Any disclosure must be weighed against the need for grand jury secrecy. Here, the impact on grand jury secrecy is minimal. The request is narrowly tailored as it is limited to instructions on just two counts. See Douglas Oil Co., 441 U.S. at 222 (defendants seeking grand jury transcripts must show "that their request is structured to cover only material so needed."). The need for secrecy is lessened because the grand jury has completed its work. See United States v. Socony-Vacuum Oil Co., 310 U.S. 150, 234 (1940) ("[A]fter the grand jury's functions are ended, disclosure is wholly proper where the ends of justice require it."). And disclosure of grand jury instructions does not carry the same concerns as, for example, compelled disclosure of witness testimony. See Douglas Oil Co., 441 U.S. at 222 (noting that by disclosing testimony given before the grand jury future witnesses "will consider the likelihood that their testimony may one day be disclosed to outside parties" and "[f]ear of future retribution or social stigma may act as powerful deterrents to those who would come forward and aid the grand jury in the performance of its duties."). In this case, that concern is decreased further given that the Government stated at oral argument that "[a]ll of the portions of the grand jury transcripts have been produced in discovery in terms of witness testimony." Tr. Mot. Hearing at 72, ECF 70. Finally, to address any lingering concerns about secrecy of the grand jury proceedings, I will order that the instructions be compelled for in camera review only. See Dennis, 384 U.S. at 869 ("[W]hen disclosure is permitted, it is to be done 'discretely and limitedly.'") (quoting Proctor & Gamble Co., 356 U.S. at 681); United States v. Smith, 123 F.3d 140, 143-44 (3d Cir. 1997) (noting that where "grand jury secrets might be disclosed" "in camera review of the disputed material is necessary.").

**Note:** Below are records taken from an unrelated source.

First-principles data

We ran r²SCAN on Ba$_{2}$Ge$_{5}$N$_{8}$ [Pmn2$_{1}$] and found that its second-order elastic constant C$_{44}$ is 77.4 GPa, its second-order elastic constant C$_{55}$ is 71.0 GPa and its second-order elastic constant C$_{66}$ is 47.7 GPa.

We ran r²SCAN+rVV10 on CrPSe$_{2}$S$_{2}$ [C2/m] and found that its second-order elastic constant C$_{44}$ is 2.0 GPa, its second-order elastic constant C$_{55}$ is 17.8 GPa, its second-order elastic constant C$_{66}$ is 47.1 GPa, its second-order elastic constant C$_{15}$ is 2.5 GPa, its second-order elastic constant C$_{25}$ is 5.4 GPa and its second-order elastic constant C$_{35}$ is -2.6 GPa.

We ran r²SCAN on Hf5ZrN5 [C2/m] and found that its second-order elastic constant C$_{44}$ is 128 GPa, its second-order elastic constant C$_{55}$ is 149 GPa, its second-order elastic constant C$_{66}$ is 126 GPa, its second-order elastic constant C$_{15}$ is -3.4 GPa, its second-order elastic constant C$_{25}$ is 2.3 GPa and its second-order elastic constant C$_{35}$ is 6.7 GPa.

We ran r²SCAN on LaNbAsO [P4/nmm] and found that its second-order elastic constant C$_{11}$ is 156 GPa, its second-order elastic constant C$_{12}$ is 95.7 GPa, its second-order elastic constant C$_{13}$ is 63.2 GPa, its second-order elastic constant C$_{33}$ is 132 GPa, its second-order elastic constant C$_{44}$ is 51.7 GPa and its second-order elastic constant C$_{66}$ is 73.6 GPa.

When Ba$_{2}$ZnMoN$_{4}$ [Pmmn] is calculated with r²SCAN (remark: elastically unstable), the second-order elastic constant C$_{11}$ is 193 GPa, the second-order elastic constant C$_{12}$ is 38.1 GPa, the second-order elastic constant C$_{13}$ is 57.4 GPa, the second-order elastic constant C$_{22}$ is 150 GPa, the second-order elastic constant C$_{23}$ is 59.8 GPa and the second-order elastic constant C$_{33}$ is 173 GPa.

We ran r²SCAN+U on V$_{2}$MoSiO$_{6}$ [P1] and found that its second-order elastic constant C$_{44}$ is 137 GPa, its second-order elastic constant C$_{55}$ is 123 GPa, its second-order elastic constant C$_{66}$ is 94.8 GPa, its second-order elastic constant C$_{14}$ is 15.4 GPa, its second-order elastic constant C$_{15}$ is 29.6 GPa and its second-order elastic constant C$_{16}$ is -1.1 GPa.

We ran r²SCAN on Cu$_{2}$Au$_{8}$Al [C2/m] and found that its second-order elastic constant C$_{11}$ is 181 GPa, its second-order elastic constant C$_{12}$ is 135 GPa, its second-order elastic constant C$_{13}$ is 121 GPa, its second-order elastic constant C$_{22}$ is 182 GPa, its second-order elastic constant C$_{23}$ is 134 GPa and its second-order elastic constant C$_{33}$ is 207 GPa.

As Defendants observe, several courts have held that a particularized need does not need to be shown in order to compel disclosure of grand jury instructions, as opposed to other grand jury materials. See, e.g., United States v. Diaz, 236 F.R.D. 470, 477-78 (N.D. Cal. 2006) (holding that instructions "do not fall within the bar of Rule 6(e) because their disclosure would not reveal the substance or essence of the grand jury proceedings."). Courts in this Circuit have not adopted that argument, and my colleague Judge Surrick has rejected it outright. See United States v. Chalker, No. 12-0367, 2013 WL 4547754, at *6 n.7 (E.D. Pa. Aug. 27, 2013). Because I find that Defendants have shown a particularized need, there is no need to address that issue.
Prosecutors understandably bridle at any suggestion a grand jury was improperly conducted. There is no such implication as to able counsel for the Government here. Rather, given the complexity of the law and the subtlety of the facts, reasonable minds might differ, warranting Defendants' request for early review.
An appropriate order will be issued.